No sooner the soul has touched the inner kingdom, which is the divine
kingdom, than the true nobility of the soul becomes manifest from that soul in the
form of graciousness. The kings and those belonging to the aristocratic families
were trained in the manner of graciousness. But it is born in the heart of man.
This means every soul shows the aristocratic manner from the moment it touches
the inner kingdom. This shows that the true aristocracy is the nobility of the
soul, when the soul begins to express in every feeling, thought, word and action
that graciousness which belongs to God Himself.
Graciousness is quite different from that wrong manner which is termed in
English patronizing. The gracious one, before expressing that noble attribute,
tries to hide himself even from his own eyes. The reason why the great ones are
gracious, the truly noble people, is because they are more sensitive to all the
hurt or harm that comes to them by the unripe. And therefore out of their
kindness they try to keep themselves back from doing it to another, however
small in position.
There is a story of a dervish who was standing in the royal
road at the moment when the procession of the king was passing. Happy in his
rags as he was, he did not at all mind who was coming. He did not move an inch
on the warnings of the people who were running before the procession, till they
pushed him away. Yet he did not move very far, only said: 'That is why.' There
came the body guards on horseback; they did not push him but said: 'Away, away,
dervish, do you not see the procession coming?' The dervish did not move an
inch, but only answered: 'That is why.' Then followed the noblemen. They saw the
dervish standing. They did not like to tell him to move; they moved their own
horses instead. The dervish seeing that said: 'That is why.' Then arrived the
chariot of the king. His eyes fell on the dervish standing in rags boldly in the
middle of the road. Instead of waiting for his bow, the king bowed himself, and
the dervish answered: 'That is why.' There was a young man standing by his side.
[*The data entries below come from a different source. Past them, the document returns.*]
formula & space group & functional & vibrational contribution to the free energy at 200 K [meV atom⁻¹] \\
\hline
Be3 Cl5 H5 Zn2 & P-1, #2 & ML-r2SCAN+rVV10 & 96 \\
B6 Fe3 Y4 & C2/m, #12 & ML-r2SCAN & 57 \\
Ca1 In4 O8 Sr1 & R3m, #160 & ML-r2SCAN & 43 \\
B2 Ba1 S4 & Pn-3m, #224 & ML-r2SCAN+rVV10 & 46 \\
Ca7 Lu1 Mg1 Sc7 Tl8 & P-3m1, #164 & ML-r2SCAN & -11 \\
Li4 Nb1 O12 V3 & R3, #146 & ML-r2SCAN & 67 \\
Ga16 Mo1 O48 Si15 & P312, #149 & ML-r2SCAN & 80 \\
antifluorite K2Te & - & ML-r2SCAN+rVV10 & -25 \\
As2 Ca1 Sn2 & R-3m, #166 & ML-r2SCAN+rVV10 & -7 \\
Ag4 Dy6 Mg1 Ni2 Pb2 & C2/m, #12 & ML-r2SCAN & -19 \\
H24 Li2 N8 Te2 & P-1, #2 & ML-r2SCAN+rVV10 & 201 \\
alpha-ZnAl2S4 & - & ML-r2SCAN & 37 \\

| Formula | Space group | Theory | Ideal solar cell efficiency η (thickness L = 0.5 μm, direct absorption) [%] |
|---|---|---|---|
| I4K2Se2Te | C2/m | ML-r2SCAN+rVV10 shifted to the HSE06 gap | 21.5 |
| Cs2Mn2Se3 | C2/c | ML-r2SCAN shifted to the HSE06 gap | 2.2 |
| B2F8FrNa | R-3 | ML-r2SCAN shifted to the HSE06 gap | 0.0 |
| BNaO8Si3 | P2_1 | ML-r2SCAN shifted to the HSE06 gap | 0.0 |
| C3H5KN4O3W | P2_1/c | ML-r2SCAN+rVV10 shifted to the HSE06 gap | 0.0 |
| GaNaO2 | Pna2_1 | ML-r2SCAN shifted to the HSE06 gap | 0.0 |
| O7RbScTe2 | R-3m | ML-r2SCAN shifted to the HSE06 gap | 0.1 |
| Li6Mg2SnS6 | R-3 | ML-r2SCAN+rVV10 shifted to the HSE06 gap | 1.1 |
| C6InN9 | Cmcm | ML-r2SCAN shifted to the HSE06 gap | 0.1 |
| RbBaNbO4 | P21/c | ML-r2SCAN shifted to the HSE06 gap | 0.0 |
| N16O9WZr15 | R3 | ML-r2SCAN shifted to the HSE06 gap | 2.9 |
| GaNaS4Si | I-4 | ML-r2SCAN shifted to the HSE06 gap | 0.0 |
| O6SSr4 | C2/c | ML-r2SCAN+U shifted to the HSE06 gap | 0.1 |
| H2I8OsTl | P-1 | ML-r2SCAN+rVV10 shifted to the HSE06 gap | 25.5 |
| NaO4OsRb3 | C2/c | ML-r2SCAN shifted to the HSE06 gap | 5.2 |
| I7Nb3Te | P3m1 | ML-r2SCAN+rVV10 shifted to the HSE06 gap | 32.0 |
| C10H26Sn2MgBr6O8 | P-1 | ML-r2SCAN+rVV10 shifted to the HSE06 gap | 0.1 |
| BeSe | R3m | ML-r2SCAN+rVV10 shifted to the HSE06 gap | 0.0 |
| Cu3HgO7Te | Pnma | ML-r2SCAN shifted to the HSE06 gap | 5.5 |
| Fe3K2O6Pu | C2/m | ML-r2SCAN shifted to the HSE06 gap | 17.1 |
| C6H4ClSiO | P2_1/c | ML-r2SCAN+rVV10 shifted to the HSE06 gap | 3.1 |
| Na2ULaTe4 | P1 | ML-r2SCAN+rVV10 shifted to the HSE06 gap | 29.6 |
| Cl16NpPb2Th3 | P2/c | ML-r2SCAN+rVV10 shifted to the HSE06 gap | 1.1 |
| AlCuF6 | R-3 | ML-r2SCAN+rVV10 shifted to the HSE06 gap | 0.4 |
| B14FeSr | Imma | ML-r2SCAN shifted to the HSE06 gap | 24.2 |
| O6Sm2Te | C2/c | ML-r2SCAN shifted to the HSE06 gap | 0.0 |
| At4CsO12Pt4Rb8Sc3 | P2/m | ML-r2SCAN shifted to the HSE06 gap | 18.6 |
| F6IrNaRb2 | P-1 | ML-r2SCAN shifted to the HSE06 gap with spin–orbit coupling | 0.1 |
| AgC2K | P4/mmm | ML-r2SCAN shifted to the HSE06 gap | 0.5 |
| Ca2UO5 | P21/c | ML-r2SCAN shifted to the HSE06 gap | 0.0 |
| AsAuSr2 | Fm-3m | ML-r2SCAN+rVV10 shifted to the HSE06 gap | 20.9 |
| Ge3La5NO8Se4 | P2_12_12_1 | ML-r2SCAN shifted to the HSE06 gap | 1.1 |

He could not understand the meaning of that word: 'That is why,' for every
treatment. And when he asked the dervish to kindly explain what he meant by the
word, 'That is why,' he said: ' It explains all I mean.'
There is a great truth in what Christ has said in the sermon on the mount,
that 'Blessed are the humble, for they will inherit the kingdom of the earth.'
This will always prove true whatever be the time and evolution of the world. Be
it the time of aristocracy, be it the period of democracy, the value of that
nobility of nature which is expressed in graciousness, will always command its
price. It is easy to know this word but most difficult to practice it through
life, for there is no end to the thought that it needs to be given to every
action in life. It wants judgment and the fair sense of weighing and measuring
all one does. Besides that it needs the fine sense of art and beauty, for in
making the personality finished, one attains to the highest degree of art.
making of the personality is the highest art there is. The Sufi whose life's
object is to cultivate humane attributes and in which lies the fulfillment of
the purpose of his life, considers this as his religion.
A young man one day showed a little impatience to his aged
father, who at his age could not hear very clearly, and had asked him three
times to tell him again. Seeing the disturbed expression in his face, the father
said: 'My son, do you remember that there was a day when you were a little child
and asked me what the bird was? And I said to you: 'The sparrow.' You perhaps
asked me fifty times and I had the patience to repeat it to you again and again,
without being hurt or troubled about it. Only I was pleased to tell you all I
knew. Now, when I cannot hear you clearly, you can at least have patience with
me if I did not hear you once, to explain to me twice.'
It seems that in order to learn that noble manner of life, what is mostly
needed is patience, sometimes in the form of endurance, sometimes in the form of
consideration and sometimes in the form of forgiveness.